Solar-driven Ag@NH2-MIL-125/PAES-CF3-COOH tight reactive hybrid ultrafiltration membranes for high self-cleaning efficiency

Abstract

Efficient utilization of renewable solar energy is attractive in the membrane separation process of water treatment. In this study, a series of tight reactive hybrid ultrafiltration membranes were fabricated by covalently grafting Ag@NH2-MIL-125 nanoclusters on the side chains of a poly(aryl ether sulfone) matrix containing trifluoromethyl and carboxyl groups. Due to the homogeneous introduction of functional nanoreactors with high-efficiency solar photocatalytic degradation ability, the prepared tight hybrid membranes could approach good self-cleaning anti-fouling properties under sunlight irradiation. And the optimal sample exhibited an excellent water flux recovery ratio of 99.1% after irradiated by 10 min simulated sunlight.

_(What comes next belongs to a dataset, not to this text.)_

First-principles data

optB88-vdW//r²SCAN+rVV10 predicts that the reaction [C6H4N3]* + MoO2Cl2 → Cl* + [C6H4N3]MoO2Cl at a full inhibitor layer of benzotriazole (bound by benzotriazole + NH2* → C6H4N3* + NH3; 3.4 per nm²), less one molecule per cell, on a-Si3N4 with 4.3 NH2/nm² and 4.3 NH/nm² (in-plane cell area 1.16 nm²) (remark: not checked against measurements; its edge-sharing tetrahedra may be unusually reactive; one patch of a glass that a learned potential made; the slab has a lower form) has a reaction energy from the separated reactants to the adsorbed products of -0.38 eV and a reaction energy to the fully separated products, referenced to the separated reactants of 0.63 eV. rev-vdW-DF2 gives transfer of CH3NCH2 from adsorbed Hf(CH3NCH2) to the Hf/N-terminated HfN(100) surface, leaving Hf* (remark: this method puts whole depositions too far uphill; the program warned about an electronic state) a reaction energy for separately adsorbed reactants and products of 1.23 eV. RPBE//rev-vdW-DF2 predicts that the reaction CH2CCH* → CH2C* + CH* on Ru/Si-terminated CsCl-type RuSi(110) (remark: not checked against measurements) has a reaction energy for separately adsorbed reactants and products of 0.13 eV. RPBE//r²SCAN+rVV10 gives the reaction Ta-O-H* + Hf(NMe2)4 → Ta-O-Hf(NMe2)3* + HNMe2 (next cycle's ligand exchange; following O-H* + TaCl5 → O-TaCl4* + HCl and then O-TaCl4* + H2O → O-TaCl3(OH)* + HCl and then O-TaCl3(OH)* + H2O → O-TaCl2(OH)2* + HCl and then O-TaCl2(OH)2* + H2O → O-TaCl(OH)3* + HCl and then O-TaCl(OH)3* + H2O → O-Ta(OH)4* + HCl; the grafted Ta is bonded to one O and one OH of the surface) on α-cristobalite SiO2(101) surface with a single-silanol density of 4.9 nm⁻² (in-plane supercell area 1.63 nm²) (remark: not checked against measurements) a reaction energy with both reactants and products at infinite separation of -0.94 eV, a product-complex energy relative to the separated reactants (products adsorbed, not yet desorbed) of -0.76 eV and a desorption energy of the gaseous product of -0.18 eV. rev-vdW-DF2 predicts that the reaction SiBrN(CH3)2* → N(CH3)2* + SiBr* on Si-terminated TiSi(210) (axes b < c < a) (remark: not checked against measurements) has a reaction energy for separately adsorbed reactants and products of 0.54 eV. optB88-vdW//r²SCAN+rVV10 predicts that the reaction [C4H9O3P]H* + Hf(NMe2)4 → [C4H9O3P]Hf(NMe2)3* + HNMe2 (Hf(NMe2)4 = tetrakis(dimethylamido)hafnium) at a full inhibitor layer of butylphosphonic acid (bound by BuPO3H2 + OH* → PC4H10O3* + H2O; 5.4 per nm²) on amorphous Al2O3 with 7.2 OH per nm² (1.11 nm² cell) (remark: not checked against measurements; a chelated product may be lower; a product has no bond to the surface, and might desorb; one patch of a glass that a learned potential made; other bonds change too; the reference layer relaxed to a lower form; the slab has a lower form) has a reaction energy from the separated reactants to the adsorbed products of -1.32 eV and a reaction energy to the fully separated products, referenced to the separated reactants of -0.60 eV. r²SCAN+rVV10 predicts that the reaction Cl* + H* → HCl(g) (recombinative desorption) at two neighbouring top atoms (Si-Cl and Si-H) on 4H-SiC (0001) surface with the remaining sites H-covered (in-plane supercell area 0.98 nm²) (remark: not checked against measurements; its electronic state is in doubt) has a reaction energy to the separated products of 4.18 eV. rev-vdW-DF2 predicts that the reaction Mo(CH3C(CH2)(CH3)N)* → Mo* + CH3C(CH2)(CH3)N* on Mo/Si-terminated tetragonal MoSi2(110) (remark: this method puts whole depositions too far uphill) has a reaction energy for separately adsorbed reactants and products of 0.15 eV. RPBE//rev-vdW-DF2 predicts that the reaction Co(CH2CHCH2)(CO)* → Co(CH2CHCH2)* + CO* on Al/Co-terminated CoAl(110) (remark: this method puts whole depositions too far uphill; the program warned about an electronic state) has a reaction energy for separately adsorbed reactants and products of -1.04 eV. optB88-vdW//r²SCAN+rVV10 gives the reaction O-H* + MoCl5 → O-MoCl4* + HCl on amorphous TiO2 with 4.1 OH per nm² (1.46 nm² cell) (remark: not checked against measurements; one patch of a glass that a learned potential made) a reaction energy from the separated reactants to the adsorbed products of -1.73 eV, a reaction energy to the fully separated products, referenced to the separated reactants of -1.32 eV and a desorption energy of the gaseous by-product of 0.41 eV. r²SCAN+rVV10//rev-vdW-DF2 predicts that the reaction SiN* → N* + Si* on Ni/Si-terminated NiSi(111) (remark: not checked against measurements) has a reaction energy for separately adsorbed reactants and products of -0.36 eV. RPBE//rev-vdW-DF2 gives *Ru(CH2CHCHCH2) → *Ru + *CH2CHCHCH2 on Ru(10-11) (remark: this method puts whole depositions too far uphill) a reaction energy for separately adsorbed reactants and products of 0.08 eV. rev-vdW-DF2//r²SCAN+rVV10 predicts that the reaction CH3* + H* → CH4(g) (recombinative desorption) at two neighbouring top atoms (N-CH3 and N-H) on H/GaN(000-1), with the reaction site excluded from the H coverage (75% H coverage of the top-layer atoms, lateral cell area 1.05 nm²) (remark: not checked against measurements; its electronic state is in doubt) has a reaction energy ΔE before by-product desorption, products adsorbed of 3.65 eV and a desorption energy of the gaseous product of 0.16 eV. rev-vdW-DF2 gives the surface step CH2CHCH2* + O* → CH2CCH2* + OH* on the (321) face of molybdenum (remark: not checked against measurements) a reaction energy for separately adsorbed reactants and products of 0.64 eV. RPBE//rev-vdW-DF2 predicts that the reaction Ru(EtCp)2* → Ru(cyclo[C(CHCH3)CHCHCHCH])(EtCp)* + H* on Al-terminated RuAl(100) (remark: this method puts whole depositions too far uphill; a bond is so stretched that an adsorbate may be little more than its pieces) has a reaction energy for separately adsorbed reactants and products of -0.08 eV. optB88-vdW//rev-vdW-DF2 gives the decomposition HCHO* → CH2* + O* over Al-terminated γ-TiAl(110) (remark: not checked against measurements) a reaction energy for separately adsorbed reactants and products of -1.73 eV. rev-vdW-DF2 gives the TaN(10-11) surface reaction Ta(CH3)(NH2)Cl2* → Ta(CH3)(NH)Cl2* + H* (ε phase, N-terminated slab) (remark: this method puts whole depositions too far uphill) a reaction energy for separately adsorbed reactants and products of -1.24 eV. rev-vdW-DF2 gives Me-amd loss from adsorbed Al(Me-amd)I2, giving AlI2* + Me-amd*, on Al/Sc-terminated Al3Sc(111) (Me-amd: N,N'-dimethylacetamidinate) (remark: this method puts whole depositions too far uphill; an adsorbate has partly split) a reaction energy for separately adsorbed reactants and products of 0.20 eV. r²SCAN+rVV10//rev-vdW-DF2 predicts that the elementary step CCHNC* → CHC* + CN* on CoSi(100) with mixed Co/Si termination (remark: not checked against measurements; the slab's lower magnetic state isn't used) has a reaction energy for separately adsorbed reactants and products of 0.27 eV. rev-vdW-DF2//r²SCAN+rVV10 predicts that the reaction [C5H9O2]* + HfCl4 → Cl* + [C5H9O2]HfCl3* at a full inhibitor layer of pivalic acid (bound by tBuCOOH → C5H9O2* + ½ H2; 3.4 per nm²) on bare Cu(111) surface (in-plane cell area 1.48 nm²) (remark: not checked against measurements; a chelated product may be lower; a product has no bond to the surface, and might desorb) has a reaction energy from the separated reactants to the adsorbed products of -0.66 eV. rev-vdW-DF2 gives CH3CHCH3(a) → CH3CCH3(a) + H(a) on the Si-terminated (111) face of TiSi2, Strukturbericht C54 (remark: not checked against measurements) a reaction energy for separately adsorbed reactants and products of 0.61 eV. RPBE//rev-vdW-DF2 gives the reaction W(N(CH3)2)2* + H* → W(N(CH3)2)* + HN(CH3)2* on W(110) (remark: this method puts whole depositions too far uphill) a reaction energy for separately adsorbed reactants and products of 1.40 eV. r²SCAN+rVV10 predicts that the reaction O-H* + SiMe3(NMe2) → O-SiMe3* + HNMe2 (SiMe3(NMe2) = (dimethylamino)trimethylsilane) on aminated monoclinic HfO2(001) with 3.8 × 10¹⁴ cm⁻² bridging NH2 and 3.8 × 10¹⁴ cm⁻² bridging OH (in-plane cell area 1.06 nm²) (remark: not checked against measurements; the slab has a lower form) has a reaction energy from the separated reactants to the adsorbed products of -0.12 eV, a reaction energy to the fully separated products, referenced to the separated reactants of 0.29 eV and a desorption energy of the gaseous by-product of 0.41 eV. r²SCAN on r²SCAN+rVV10 geometries predicts that the reaction Si-O + HCl → Si-Cl + H-O of one molecule with one Si-O bond in amorphous Si-O-C network in which 9% of the atoms are C and none are H (model stoichiometry Si42C10O64) (for one representative 1.67 Å Si–O bond, attacked Si coordinated by 3 O and 1 C, leaving O by 2 Si, Si–O–Si angle 131°) (remark: the same calculation in r2SCAN+rVV10 missed its lab check on reaction energies; the glass is a bond-switching model) has a reaction energy relative to the gas-phase molecule and the pristine glass (negative = exothermic) of 0.71 eV. r²SCAN+rVV10//rev-vdW-DF2 gives the surface reaction CCHCHCHCCHC_ads → CCHCHCHC_ads + CHC_ads over Ni(111) (remark: not checked against measurements) a reaction energy for separately adsorbed reactants and products of -0.10 eV. r²SCAN+rVV10 gives the reaction Pb (adatom) + Si (top layer) → Pb (top layer) + Si (adatom) (an adatom's exchange into the top layer) on clean silicon (001) surface with a 2×1 reconstruction (in-plane supercell area 2.36 nm²) (remark: not checked against measurements) a reaction energy (negative = exothermic) of 0.33 eV. rev-vdW-DF2//r²SCAN+rVV10 gives the etch step (*Si)3SiBr + Br2(g) → (*Si)2SiBr2 + *SiBr (Br2 breaking the Si-Si back bond) on mono-Br-terminated Si(111), one Br per top-layer Si (1.15 nm² slab cell) (remark: not checked against measurements; an adsorbed atom ends beneath the surface) a minimum ΔE_rxn over the sites sampled (separated reactants → product) of 2.92 eV. optB88-vdW//rev-vdW-DF2 predicts that C2H2(a) → 2 CH(a) over the Al/Ir-terminated IrAl(110) facet (remark: not checked against measurements) has a reaction energy for separately adsorbed reactants and products of 1.25 eV. optB88-vdW//rev-vdW-DF2 predicts that the elementary step SiHF2* + * → SiF2* + H* on NiSi2(111) with Si termination (remark: not checked against measurements) has a reaction energy for separately adsorbed reactants and products of 0.24 eV. rev-vdW-DF2 predicts that the reaction Ti(NH3)CpCl2* → TiCpCl2* + NH3* on N/Ti-terminated TiN(100) (remark: this method puts whole depositions too far uphill) has a reaction energy for separately adsorbed reactants and products of -0.92 eV.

Additionally, the tight reactive hybrid membranes displayed excellent anti-aging robustness via the use of a fluorine-containing poly matrix, maintaining the stable high pollutant retention rate during the long-term ultrafiltration separation process. This work provided a new strategy to fabricate high-performance solar-driven reactive hybrid membranes for ultrafiltration separation processes.